Using Technology in an Urban Environment

 I recently read The Technology Fix by William D. Pflaum, and in one of his chapters he visited a high school in a major city in the Southeast. The school district  purchased the initial start up using federal grants and then have to have the money from their budget to continue to support the projects though rising costs and declining economic issues make this more difficult.  At Longworth, the students use the technology on a daily basis.  As a math teacher two teachers caught my eye as I was reading.   The first was the technology coordinator, Ramona, who teaches her students the Oracle programming.  The teacher engages students and demonstrates how the course is important and applicable.  Students are engaged and hold each other accountable.  In the book the author describes the reaction when he asks the question "What's the biggest challenge in this class?"  The student answer's were "The network is down 25 percent of the time"..."I don't have a computer at home"  and other students responded that the computer lab is open in the morning and that the student could go to the library and the consensus that the network was actually only down "2 to 3 percent of the time."  The other teacher that attracted my attention was the 9th grade math teacher, Larry Purcell, who uses the computer labs to complete several Microsoft Excel activities.  He felt this was important because it prepares the students for the future and that is what he thinks about for them.

I taught at Martin Luther King High School in the Philadelphia School District for four years before moving to the Methacton School District. I really felt that this story was where the Philadelphia School District (PSD) is heading.  My first year as a teacher I couldn't get enough technology.  I started with an LCD projector, shining typed notes on the chalkboard and writing over top of the notes.  I would speak with every administrator and ask for more technology or anything that they had.  At the time my school only had a handful of Promethean Interactive Whiteboards.  The next year ten SMARTboard Interactive Whiteboards were added and the year after that a SMARTboard was installed in my room and a Macbook laptop.  The district did an excellent job training the teachers, by sending each to several full day professional development sessions on SMARTnotebook and the tools that teachers could use in their classrooms. What is going on now in PSD is a lack of funding.  As teachers are getting laid off, I can see the technology advances slowing down or halting as in the Longworth High School the upkeep of the system was estimated to cost $300,000 and the school's budget was only $10,000.

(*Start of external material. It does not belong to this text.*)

16.66], [0.0, 11.45, 16.74], [-0.0, 8.84, 16.83], [1.52, 10.01, 18.66], [1.52, 7.41, 18.74], [0.0, 8.62, 18.82], [-4.56, 5.8, 19.63], [-0.0, 11.56, 20.67], [-0.0, 8.75, 20.75], [1.52, 8.71, 21.79], [3.04, 5.89, 22.6], [1.52, 7.1, 22.68], [-4.56, 4.49, 22.77], [-0.03, 11.51, 24.66], [-3.01, 3.05, 24.73], [1.53, 10.08, 24.71], [-0.02, 7.27, 25.39], [1.47, 7.19, 26.48], [-4.54, 4.42, 26.62], [0.04, 10.19, 27.68], [1.36, 7.3, 28.32], [-0.06, 8.54, 28.55], [-0.13, 5.92, 28.78], [4.56, 7.03, 6.8], [-1.52, 4.52, 6.82], [-3.04, 5.78, 7.08], [-1.52, 2.87, 7.68], [3.04, 8.66, 8.74], [3.04, 5.8, 8.97], [-1.52, 5.77, 9.98], [-0.0, 2.96, 10.69], [-1.52, 4.15, 10.83], [-1.52, 1.57, 10.9], [3.04, 8.56, 12.71], [-0.0, 0.14, 12.8], [4.56, 7.16, 12.88], [-3.04, 4.34, 13.69], [-1.52, 4.3, 14.73], [-1.52, 1.48, 14.81], [3.04, 7.25, 15.85], [-1.52, 4.43, 16.66], [-3.04, 5.64, 16.74], [-3.04, 3.03, 16.83], [-1.52, 4.21, 18.66], [-1.52, 1.6, 18.74], [3.04, 8.62, 18.82], [-1.52, 5.8, 19.63], [-3.04, 5.76, 20.67], [-3.04, 2.94, 20.75], [-1.52, 2.9, 21.79], [-0.0, 0.08, 22.6], [4.56, 7.1, 22.68], [-1.52, 4.49, 22.77], [-3.03, 5.64, 24.61], [0.01, 3.03, 24.77], [-1.5, 4.24, 24.74], [3.09, 7.26, 25.58], [4.53, 7.24, 26.79], [-1.46, 4.3, 26.76], [-3.04, 4.39, 27.66], [4.29, 7.4, 28.79], [2.72, 8.65, 28.65], [2.68, 5.97, 28.85], [1.86, 8.4, 43.6], [-0.57, 9.56, 43.08], [0.03, 7.82, 41.51], [-2.4, 8.98, 40.87], [0.03, 7.81, 38.75], [1.25, 10.14, 38.13], [1.86, 8.39, 36.54], [-0.57, 9.56, 35.92], [1.88, 8.41, 33.78], [-0.56, 9.53, 33.17], [0.08, 7.81, 31.61], [-2.43, 8.97, 30.93], [-1.79, 7.23, 43.6], [1.86, 2.59, 43.08], [-3.61, 6.65, 41.51], [0.04, 2.01, 40.87], [-3.61, 6.65, 38.75], [-2.4, 8.98, 38.13], [-1.79, 7.23, 36.54], [1.86, 2.59, 35.92], [-1.8, 7.23, 33.78], [1.84, 2.59, 33.18], [-3.67, 6.7, 31.63], [-0.05, 2.05, 30.88], [-5.44, 6.07, 43.6], [4.29, 7.23, 43.08], [4.9, 5.49, 41.51], [2.47, 6.65, 40.87], [4.9, 5.49, 38.75], [0.03, 2.01, 38.13], [-5.44, 6.07, 36.54], [4.29, 7.23, 35.92], [-5.44, 6.06, 33.8], [4.3, 7.25, 33.16], [4.93, 5.43, 31.68], [2.59, 6.55, 30.97], [3.07, 4.91, 43.6], [0.64, 6.07, 43.08], [1.25, 4.33, 41.51], [-1.18, 5.49, 40.87], [1.25, 4.33, 38.75], [2.47, 6.65, 38.13], [3.07, 4.91, 36.54], [0.64, 6.07, 35.92], [3.09, 4.91, 33.82], [0.65, 6.09, 33.16], [1.24, 4.33, 31.69], [-1.16, 5.53, 30.83], [-0.57, 3.75, 43.6], [-3.0, 4.91, 43.08], [-2.4, 3.17, 41.51], [1.25, 10.14, 40.87], [-2.4, 3.17, 38.75], [-1.18, 5.49, 38.13], [-0.57, 3.75, 36.54], [-3.0, 4.91, 35.92], [-0.6, 3.77, 33.8], [-3.02, 4.93, 33.14], [-2.41, 3.24, 31.61], [1.22, 10.19, 30.75]], "relaxed_positions_A": [[-1.52, 7.03, 6.8], [4.56, 4.52, 6.82], [3.04, 5.78, 7.08], [-1.52, 8.67, 7.68], [-3.04, 8.66, 8.74], [-3.04, 5.8, 8.97], [4.56, 5.77, 9.98], [-0.0, 8.76, 10.69], [-1.52, 9.96, 10.83], [-1.52, 7.38, 10.9], [-3.04, 8.56, 12.71], [0.0, 5.95, 12.8], [-1.52, 7.16, 12.88], [3.04, 4.34, 13.69], [-1.52, 10.11, 14.73], [-1.52, 7.29, 14.81], [-3.04, 7.25, 15.85], [4.56, 4.43, 16.66], [3.04, 5.64, 16.74], [3.04, 3.03, 16.83], [-1.52, 10.01, 18.66], [-1.52, 7.41, 18.74], [-3.04, 8.62, 18.82], [4.56, 5.8, 19.63], [3.04, 5.76, 20.67], [3.04, 2.94, 20.75], [-1.52, 8.71, 21.79], [0.0, 5.89, 22.6], [-1.52, 7.1, 22.68], [4.56, 4.49, 22.77], [3.05, 5.67, 24.6], [-0.01, 8.91, 24.64], [-1.53, 10.12, 24.78], [-3.1, 7.26, 25.51], [-1.53, 7.24, 26.45], [4.55, 4.48, 26.76], [3.03, 4.42, 27.82], [-1.47, 7.31, 28.3], [-2.83, 8.64, 28.83], [-2.8, 5.99, 28.67], [-4.56, 7.03, 6.8], [1.52, 4.52, 6.82], [-0.0, 5.78, 7.08], [1.52, 2.87, 7.68], [-0.0, 2.85, 8.74], [-0.0, 11.61, 8.97], [1.52, 5.77, 9.98], [3.04, 2.96, 10.69], [1.52, 4.15, 10.83], [1.52, 1.57, 10.9], [0.0, 2.75, 12.71], [-3.04, 5.95, 12.8], [-4.56, 7.16, 12.88], [0.0, 4.34, 13.69], [1.52, 4.3, 14.73], [1.52, 1.48, 14.81], [0.0, 1.44, 15.85], [1.52, 4.43, 16.66], [0.0, 5.64, 16.74], [0.0, 3.03, 16.83], [1.52, 4.21, 18.66], [1.52, 1.6, 18.74], [0.0, 2.81, 18.82], [1.52, 5.8, 19.63], [0.0, 5.76, 20.67], [0.0, 2.94, 20.75], [1.52, 2.9, 21.79], [-3.04, 5.89, 22.6], [-4.56, 7.1, 22.68], [1.52, 4.49, 22.77], [-0.0, 5.63, 24.57], [3.04, 3.08, 24.69], [1.52, 4.26, 24.78], [-0.02, 1.44, 25.68], [-4.53, 7.22, 26.69], [1.55, 4.37, 26.73], [0.06, 4.28, 27.82], [-4.4, 7.14, 28.64], [0.37, 2.76, 28.87], [-5.38, 5.48, 29.01], [1.52, 7.03, 6.8], [-4.56, 4.52, 6.82], [-0.0, 11.58, 7.08], [1.52, 8.67, 7.68], [-0.0, 8.66, 8.74], [-0.0, 5.8, 8.97], [-4.56, 5.77, 9.98], [-3.04, 2.96, 10.69], [1.52, 9.96, 10.83], [1.52, 7.38, 10.9], [0.0, 8.56, 12.71], [3.04, 5.95, 12.8], [1.52, 7.16, 12.88], [0.0, 10.15, 13.69], [1.52, 10.11, 14.73], [1.52, 7.29, 14.81], [0.0, 7.25, 15.85], [-4.56, 4.43, 16.66], [0.0, 11.45, 16.74], [0.0, 8.84, 16.83], [1.52, 10.01, 18.66], [1.52, 7.41, 18.74], [0.0, 8.62, 18.82], [-4.56, 5.8, 19.63], [0.0, 11.56, 20.67], [0.0, 8.75, 20.75], [1.52, 8.71, 21.79], [3.04, 5.89, 22.6], [1.52, 7.1, 22.68], [-4.56, 4.49, 22.77], [-0.01, 11.51, 24.63], [-3.01, 3.05, 24.68], [1.54, 10.08, 24.73], [-0.01, 7.27, 25.41], [1.48, 7.17, 26.46], [-4.53, 4.42, 26.61], [0.06, 10.19, 27.68], [1.37, 7.27, 28.31], [-0.03, 8.52, 28.49], [-0.12, 5.92, 28.77], [4.56, 7.03, 6.8], [-1.52, 4.52, 6.82], [-3.04, 5.78, 7.08], [-1.52, 2.87, 7.68], [3.04, 8.66, 8.74], [3.04, 5.8, 8.97], [-1.52, 5.77, 9.98], [-0.0, 2.96, 10.69], [-1.52, 4.15, 10.83], [-1.52, 1.57, 10.9], [3.04, 8.56, 12.71], [0.0, 0.14, 12.8], [4.56, 7.16, 12.88], [-3.04, 4.34, 13.69], [-1.52, 4.3, 14.73], [-1.52, 1.48, 14.81], [3.04, 7.25, 15.85], [-1.52, 4.43, 16.66], [-3.04, 5.64, 16.74], [-3.04, 3.03, 16.83], [-1.52, 4.21, 18.66], [-1.52, 1.6, 18.74], [3.04, 8.62, 18.82], [-1.52, 5.8, 19.63], [-3.04, 5.76, 20.67], [-3.04, 2.94, 20.75], [-1.52, 2.9, 21.79], [0.0, 0.08, 22.6], [4.56, 7.1, 22.68], [-1.52, 4.49, 22.77], [-3.03, 5.66, 24.58], [0.02, 3.03, 24.74], [-1.49, 4.24, 24.78], [3.1, 7.26, 25.57], [4.54, 7.23, 26.74], [-1.46, 4.31, 26.74], [-3.04, 4.39, 27.7], [4.32, 7.35, 28.76], [2.76, 8.6, 28.59], [2.68, 5.96, 28.86], [1.82, 8.43, 43.65], [-0.62, 9.59, 43.14], [-0.01, 7.85, 41.57], [-2.44, 9.01, 40.93], [-0.01, 7.85, 38.8], [1.21, 10.17, 38.19], [1.82, 8.43, 36.6], [-0.62, 9.59, 35.98], [1.83, 8.43, 33.83], [-0.6, 9.56, 33.21], [0.02, 7.84, 31.62], [-2.48, 9.0, 30.97], [-1.83, 7.27, 43.65], [1.82, 2.62, 43.14], [-3.66, 6.69, 41.57], [-0.01, 2.04, 40.93], [-3.66, 6.69, 38.8], [-2.44, 9.01, 38.19], [-1.83, 7.27, 36.6], [1.82, 2.62, 35.98], [-1.84, 7.26, 33.82], [1.79, 2.61, 33.22], [-3.7, 6.71, 31.64], [-0.08, 2.08, 30.93], [-5.48, 6.11, 43.65], [4.25, 7.27, 43.14], [4.85, 5.53, 41.57], [2.42, 6.69, 40.93], [4.85, 5.52, 38.8], [-0.01, 2.04, 38.19], [-5.48, 6.1, 36.6], [4.25, 7.26, 35.98], [-5.48, 6.09, 33.83], [4.26, 7.28, 33.21], [4.87, 5.48, 31.69], [2.53, 6.58, 31.02], [3.03, 4.94, 43.65], [0.6, 6.11, 43.14], [1.21, 4.36, 41.57], [-1.22, 5.52, 40.93], [1.21, 4.36, 38.8], [2.42, 6.69, 38.19], [3.03, 4.94, 36.6], [0.6, 6.1, 35.98], [3.04, 4.93, 33.85], [0.61, 6.12, 33.2], [1.2, 4.36, 31.7], [-1.19, 5.55, 30.85], [-0.62, 3.78, 43.65], [-3.05, 4.94, 43.14], [-2.44, 3.2, 41.57], [1.21, 10.17, 40.93], [-2.44, 3.2, 38.8], [-1.22, 5.52, 38.19], [-0.62, 3.78, 36.6], [-3.05, 4.94, 35.98], [-0.63, 3.8, 33.84], [-3.05, 4.94, 33.18], [-2.46, 3.24, 31.63], [1.15, 10.23, 30.83]], "largest_force_eV_per_A": 0.038}, "notes_on_the_results": {"warnings": ["The Fermi level has reached r²SCAN's own conduction band, whose carriers hold it back, so the barriers are less sure. The edges are read just behind the relaxed atoms.", "A negative barrier's size isn't reliable, since the edges were corrected after the charge had settled, and the k-mesh misses the band's extremum. It means that there is little or no barrier, and that the other is about the gap."]}, "run_times": ["structure search with the learned potential PET-MAD and D3 (220 atoms): 565 s on 16 vCPUs (AMD EPYC).", "r²SCAN+rVV10 potentials and edges of a bulk crystal in our DFT code (10 atoms): 6 s on 16 vCPUs (AMD EPYC).", "HSE06 band edges of a bulk crystal in our DFT code (10 atoms): 10 s on 16 vCPUs (AMD EPYC).", "r²SCAN+rVV10 relaxation of a slab in our DFT code, 2 runs (160 to 220 atoms): 188 to 891 s each on 16 vCPUs (Intel Xeon).", "r²SCAN+rVV10 single point of a slab in our DFT code (220 atoms): 291 s on 60 vCPUs (Intel Xeon).", "r²SCAN+rVV10 single point of a slab in our DFT code (160 atoms): 281 s on 16 vCPUs (Intel Xeon).", "r²SCAN+rVV10 relaxation of a slab in our DFT code (60 atoms): 212 s on 16 vCPUs (Intel Xeon).", "r²SCAN+rVV10 single point of a slab in our DFT code (60 atoms): 128 s on 16 vCPUs (Intel Xeon)."]}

The students were very excited when the whiteboard was installed and I started using it right away.  The buy-in was greater and I was able to relate more math concepts to them by directing them into more real life applications through the internet.  My students had a passion for the internet and I integrated it into the lessons as often as I could.  I believe that technology will always expand the education of the students and as a future principal I want to be able to use the tools that are provided to their best potential.  The one thing that Pflaum mentioned was that their were many tools (software, DVD's and programs) that were not being used and some even never opened.  The biggest point he had to make on this was that if teachers do not have time to understand these programs then they are not going to be because the teachers don't have buy in.  Teachers need to have training and feel that the courses that they are using are going to help the students.  As principals, we need to be able to show the teachers how to use the data and give the teachers choices when at all possible on which software to use.  When we do this rather than just randomly dropping software or a new program each year we will empower our teachers and build an engaged learning environment.